(PASSAGE TO READ):
--- START ---

Re: [PATCH RFC 0/6] fs,block: yield devices

Christian Brauner <brauner@xxxxxxxxxx> · Wed, 25 Oct 2023 22:46:29 +0200

On Wed, Oct 25, 2023 at 07:20:57PM +0200, Jan Kara wrote:
> Hello!
> 
> On Tue 24-10-23 16:53:38, Christian Brauner wrote:
> > This is a mechanism that allows the holder of a block device to yield
> > device access before actually closing the block device.
> > 
> > If a someone yields a device then any concurrent opener claiming the
> > device exclusively with the same blk_holder_ops as the current owner can
> > wait for the device to be given up. Filesystems by default use
> > fs_holder_ps and so can wait on each other.
> > 
> > This mechanism allows us to simplify superblock handling quite a bit at
> > the expense of requiring filesystems to yield devices. A filesytems must
> > yield devices under s_umount. This allows costly work to be done outside
> > of s_umount.
> > 
> > There's nothing wrong with the way we currently do things but this does
> > allow us to simplify things and kills a whole class of theoretical UAF
> > when walking the superblock list.

--- END ---

(TASK TO COMPLETE):
List every distinct identifier containing an underscore in the email thread on yielding block devices, in order of first appearance.

(STORED DATA):
--- START ---

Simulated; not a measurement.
{"formula": "CsSrAcBr6", "space_group": "P-31c", "property": "relaxed structure and formation energy", "method": {"name": "r²SCAN+rVV10", "program": "dft", "known_error": "On compounds with a large volume per atom in our tests, it missed measured formation enthalpies by 0.06 eV per atom and volumes by 1.7% on average."}, "notes": ["A learned potential took the relaxation's first steps, and DFT finished it. No distortion of lower symmetry was looked for, except any that an order of spins or orbitals brings, so the crystal may be unstable against one.", "The values with spin–orbit coupling rest on a further run, with no atom moved. All the others leave it out.", "The hull is built from a list of measured and predicted phases of these elements, in the same method. Most of those were relaxed by a learned potential and then loosely by DFT, which in a few left the potential's cell as it was.", "The formation energy is relative to bcc Cs, fcc Sr (ferromagnetic in r²SCAN+rVV10, unlike the real metal; the moments lower that metal by about 8 meV per Sr atom), fcc Ac and solid Br₂.", "Our list of phases has no other structure of this formula, so none was compared.", "Actinium has no stable isotope, so this crystal is radioactive.", "The gap of a halide in r²SCAN+rVV10 is typically 25 to 35% too narrow, by our tests.", "With spin–orbit coupling a gap in r²SCAN+rVV10 is usually too narrow, so it needn't be nearer the real one than the gap without."], "values": {"formation_energy_eV_per_atom": -2.247, "energy_above_hull_meV_per_atom": 102, "cohesive_energy_eV_per_atom": 3.96, "band_gap_eV": 5.23, "gap_is_direct": false, "least_direct_gap_eV": 5.25, "density_g_per_cm3": 3.86, "volume_Å3_per_atom": 44.28, "magnetic_order": "none", "formation_energy_with_spin_orbit_eV_per_atom": -2.243, "band_gap_with_spin_orbit_eV": 5.13, "least_direct_gap_with_spin_orbit_eV": 5.13, "dimensions_of_bonding": 3, "is_polar": false, "nearest_neighbours_Å": {"Ac–Br": 3.04, "Sr–Br": 3.04, "Cs–Br": 3.58}, "neighbours": {"Cs": "6 Br at 3.58 Å [CsBr₆ octahedron, angles 85 to 95°]", "Sr": "6 Br at 3.04 Å [SrBr₆ octahedron, angles 81 to 99°]", "Ac": "6 Br at 3.04 Å [AcBr₆ octahedron, angles 81 to 99°]", "Br": "1 Ac at 3.04 Å, 1 Sr at 3.04 Å and 1 Cs at 3.58 Å"}, "lowest_mixture_of_other_formulas": [{"formula": "CsSr2Br5", "space_group": "P2_1/c", "share_of_atoms": 0.444, "formation_energy_eV_per_atom": -2.363, "structure_is_by_analogy": true}, {"formula": "AcBr3", "space_group": "P6_3/m", "share_of_atoms": 0.333, "formation_energy_eV_per_atom": -2.394, "structure_is_from": "the Materials Project"}, {"formula": "Cs2AcBr5", "space_group": "Pnma", "share_of_atoms": 0.222, "formation_energy_eV_per_atom": -2.255, "structure_is_by_analogy": true}], "energy_above_that_mixture_meV_per_atom": 102}, "structure": {"cell": {"a": 8.01, "c": 14.344}, "sites": [["Cs", "2b", 0, 0, 0], ["Sr", "2c", "1/3", "2/3", 0.25], ["Ac", "2d", "2/3", "1/3", 0.25], ["Br", "12i", 0.0001, 0.3814, 0.6296]], "relaxed_in": "r²SCAN+rVV10", "before_relaxation": {"source": "a calculated one from the Alexandria database", "space_group": "P-31c", "cell": {"a": 8.087, "c": 15.4}, "sites": [["Cs", "2b", 0, 0, 0], ["Sr", "2c", "1/3", "2/3", 0.25], ["Ac", "2d", "2/3", "1/3", 0.25], ["Br", "12i", 0.0022, 0.376, 0.6388]]}}, "notes_on_the_results": {"notes": ["Through its 6 Br, Sr shares edges with 3 Ac. Through its 6 Br, Ac shares edges with 3 Sr. That count leaves out Cs.", "No moments survive from a start with parallel spins.", "The band gap is indirect, from a point near k = (0.27, 0, 0) to Γ. At their nearest, the two edges' k-points lie 0.24 Å⁻¹ apart. The least direct gap lies at Γ. Here k is in the reciprocal axes of the conventional cell."]}, "run_times": {"relaxation_and_ground_state": ["The learned potential PET-MAD, first guess at the structure, which DFT may not use (18 atoms): 11 s on 4 vCPUs (Intel Xeon).", "r²SCAN+rVV10 single point, 2 runs (18 atoms): 59 s (12 k-points) and 2.8 min (18 k-points, spin-polarised) on 4 vCPUs (Intel Xeon).", "r²SCAN+rVV10 relaxation, 2 runs (18 atoms): 46 s (75 k-points, 2 steps) and 3.9 min (18 k-points, 10 steps) on 16 vCPUs (Intel Xeon).", "r²SCAN+rVV10 single point with band energies, 3 runs (18 atoms, 18 k-points): from 30 s (bands at 15 k-points) to 38 s (bands at 30 k-points) on 16 vCPUs (Intel Xeon), summing to 1.7 min.", "r²SCAN+rVV10+SOC single point with band energies, 2 runs (18 atoms, 12 k-points): 2.6 min (bands at 7 k-points) and 12 min (with a search for the band edges over many further k-points) on 16 vCPUs (Intel Xeon).", "Together these used 5.8 vCPU-hours."]}}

--- END ---

(RESULT OF THIS TASK):
blk_holder_ops, fs_holder_ps, s_umount